■ **Task description**:
Using the records below, please work out how many lines contain "pressure"; answer with the number alone.
BEGIN Data provided
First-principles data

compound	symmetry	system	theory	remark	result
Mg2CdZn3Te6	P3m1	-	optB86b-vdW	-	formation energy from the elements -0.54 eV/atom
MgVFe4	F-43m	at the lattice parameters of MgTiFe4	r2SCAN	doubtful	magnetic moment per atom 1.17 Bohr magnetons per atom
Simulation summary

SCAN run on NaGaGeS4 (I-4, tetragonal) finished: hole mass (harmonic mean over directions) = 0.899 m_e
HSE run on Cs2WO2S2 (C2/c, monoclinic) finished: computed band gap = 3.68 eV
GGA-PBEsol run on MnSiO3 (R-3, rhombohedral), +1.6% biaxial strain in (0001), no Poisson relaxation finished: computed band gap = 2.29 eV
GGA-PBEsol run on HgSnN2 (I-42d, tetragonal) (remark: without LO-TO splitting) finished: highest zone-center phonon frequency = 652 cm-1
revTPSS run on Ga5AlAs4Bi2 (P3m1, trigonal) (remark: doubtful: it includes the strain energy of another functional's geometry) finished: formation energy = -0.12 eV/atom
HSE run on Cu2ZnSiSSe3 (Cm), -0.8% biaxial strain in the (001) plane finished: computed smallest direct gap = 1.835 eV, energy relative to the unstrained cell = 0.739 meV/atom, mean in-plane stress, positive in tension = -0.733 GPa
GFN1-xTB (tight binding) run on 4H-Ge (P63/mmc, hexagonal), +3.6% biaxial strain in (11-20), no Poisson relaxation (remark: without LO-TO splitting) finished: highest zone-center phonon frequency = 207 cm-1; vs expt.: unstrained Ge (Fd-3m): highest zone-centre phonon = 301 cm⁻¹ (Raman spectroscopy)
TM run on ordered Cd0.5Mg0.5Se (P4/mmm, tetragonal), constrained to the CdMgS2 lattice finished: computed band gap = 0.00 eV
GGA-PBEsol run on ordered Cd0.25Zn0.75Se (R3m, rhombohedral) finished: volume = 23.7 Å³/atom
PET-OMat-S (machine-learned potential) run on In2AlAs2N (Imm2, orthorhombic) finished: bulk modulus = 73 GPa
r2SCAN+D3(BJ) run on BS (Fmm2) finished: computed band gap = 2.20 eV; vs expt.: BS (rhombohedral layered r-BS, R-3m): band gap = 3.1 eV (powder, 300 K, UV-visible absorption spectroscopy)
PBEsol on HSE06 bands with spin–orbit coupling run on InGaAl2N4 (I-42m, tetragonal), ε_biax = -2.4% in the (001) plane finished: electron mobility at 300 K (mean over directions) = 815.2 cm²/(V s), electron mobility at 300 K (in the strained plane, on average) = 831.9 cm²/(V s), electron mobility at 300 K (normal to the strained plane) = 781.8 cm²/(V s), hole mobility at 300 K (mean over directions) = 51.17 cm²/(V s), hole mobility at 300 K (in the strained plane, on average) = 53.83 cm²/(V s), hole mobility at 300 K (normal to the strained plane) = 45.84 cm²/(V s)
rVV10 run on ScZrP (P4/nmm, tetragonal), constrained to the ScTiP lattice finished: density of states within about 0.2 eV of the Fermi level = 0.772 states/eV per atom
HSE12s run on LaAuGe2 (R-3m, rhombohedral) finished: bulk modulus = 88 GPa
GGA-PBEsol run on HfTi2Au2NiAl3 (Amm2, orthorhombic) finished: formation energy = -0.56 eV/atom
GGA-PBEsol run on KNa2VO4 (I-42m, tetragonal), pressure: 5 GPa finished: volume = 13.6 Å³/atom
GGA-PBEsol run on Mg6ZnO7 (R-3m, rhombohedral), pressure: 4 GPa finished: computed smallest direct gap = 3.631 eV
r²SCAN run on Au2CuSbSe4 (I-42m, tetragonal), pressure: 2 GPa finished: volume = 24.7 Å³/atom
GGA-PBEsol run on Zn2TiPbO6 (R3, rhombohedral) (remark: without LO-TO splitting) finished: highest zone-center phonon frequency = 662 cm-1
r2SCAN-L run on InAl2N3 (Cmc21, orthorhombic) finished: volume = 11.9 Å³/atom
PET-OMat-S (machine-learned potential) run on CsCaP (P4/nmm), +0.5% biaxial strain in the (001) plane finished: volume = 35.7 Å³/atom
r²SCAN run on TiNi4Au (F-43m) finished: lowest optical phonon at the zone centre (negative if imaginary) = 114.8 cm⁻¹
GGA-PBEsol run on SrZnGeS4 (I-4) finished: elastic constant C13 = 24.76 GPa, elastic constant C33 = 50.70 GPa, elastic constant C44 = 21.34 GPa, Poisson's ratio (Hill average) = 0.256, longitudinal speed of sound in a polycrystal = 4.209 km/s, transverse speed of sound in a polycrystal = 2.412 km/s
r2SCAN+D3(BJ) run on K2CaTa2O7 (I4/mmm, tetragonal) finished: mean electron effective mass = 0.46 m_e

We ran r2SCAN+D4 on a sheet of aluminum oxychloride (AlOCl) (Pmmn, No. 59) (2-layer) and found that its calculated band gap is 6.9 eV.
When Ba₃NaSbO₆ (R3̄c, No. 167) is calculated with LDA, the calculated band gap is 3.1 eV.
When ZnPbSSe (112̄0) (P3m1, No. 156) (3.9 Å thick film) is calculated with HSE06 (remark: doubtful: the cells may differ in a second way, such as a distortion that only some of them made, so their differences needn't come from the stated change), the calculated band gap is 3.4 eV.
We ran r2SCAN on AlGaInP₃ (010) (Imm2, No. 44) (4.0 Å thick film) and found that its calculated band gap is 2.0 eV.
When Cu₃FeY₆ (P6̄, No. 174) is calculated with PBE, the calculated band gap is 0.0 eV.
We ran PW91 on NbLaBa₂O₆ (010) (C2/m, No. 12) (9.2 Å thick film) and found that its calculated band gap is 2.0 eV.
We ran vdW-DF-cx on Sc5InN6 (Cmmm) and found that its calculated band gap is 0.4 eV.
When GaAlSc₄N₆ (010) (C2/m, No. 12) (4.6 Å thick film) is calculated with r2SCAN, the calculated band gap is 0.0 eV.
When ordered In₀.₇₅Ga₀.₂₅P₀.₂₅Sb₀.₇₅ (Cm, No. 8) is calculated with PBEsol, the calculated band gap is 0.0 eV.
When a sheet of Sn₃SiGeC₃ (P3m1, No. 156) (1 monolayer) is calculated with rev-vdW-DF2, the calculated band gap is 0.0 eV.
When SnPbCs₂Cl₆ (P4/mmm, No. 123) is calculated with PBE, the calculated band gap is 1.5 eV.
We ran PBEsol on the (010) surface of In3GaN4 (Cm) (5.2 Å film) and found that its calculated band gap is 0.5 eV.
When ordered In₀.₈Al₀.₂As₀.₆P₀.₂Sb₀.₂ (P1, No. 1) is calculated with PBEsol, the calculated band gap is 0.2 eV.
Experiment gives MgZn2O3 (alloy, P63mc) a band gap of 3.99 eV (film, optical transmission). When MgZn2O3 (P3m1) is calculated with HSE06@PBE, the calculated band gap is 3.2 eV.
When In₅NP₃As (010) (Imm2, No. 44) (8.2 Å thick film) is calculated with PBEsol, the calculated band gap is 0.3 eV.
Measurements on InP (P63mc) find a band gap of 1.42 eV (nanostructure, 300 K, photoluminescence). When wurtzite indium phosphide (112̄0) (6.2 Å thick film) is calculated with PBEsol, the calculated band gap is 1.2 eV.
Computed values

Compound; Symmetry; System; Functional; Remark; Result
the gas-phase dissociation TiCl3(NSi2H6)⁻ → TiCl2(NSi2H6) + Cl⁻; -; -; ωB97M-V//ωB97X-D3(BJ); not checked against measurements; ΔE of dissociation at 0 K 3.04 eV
END Data provided
■ **Your response**:
3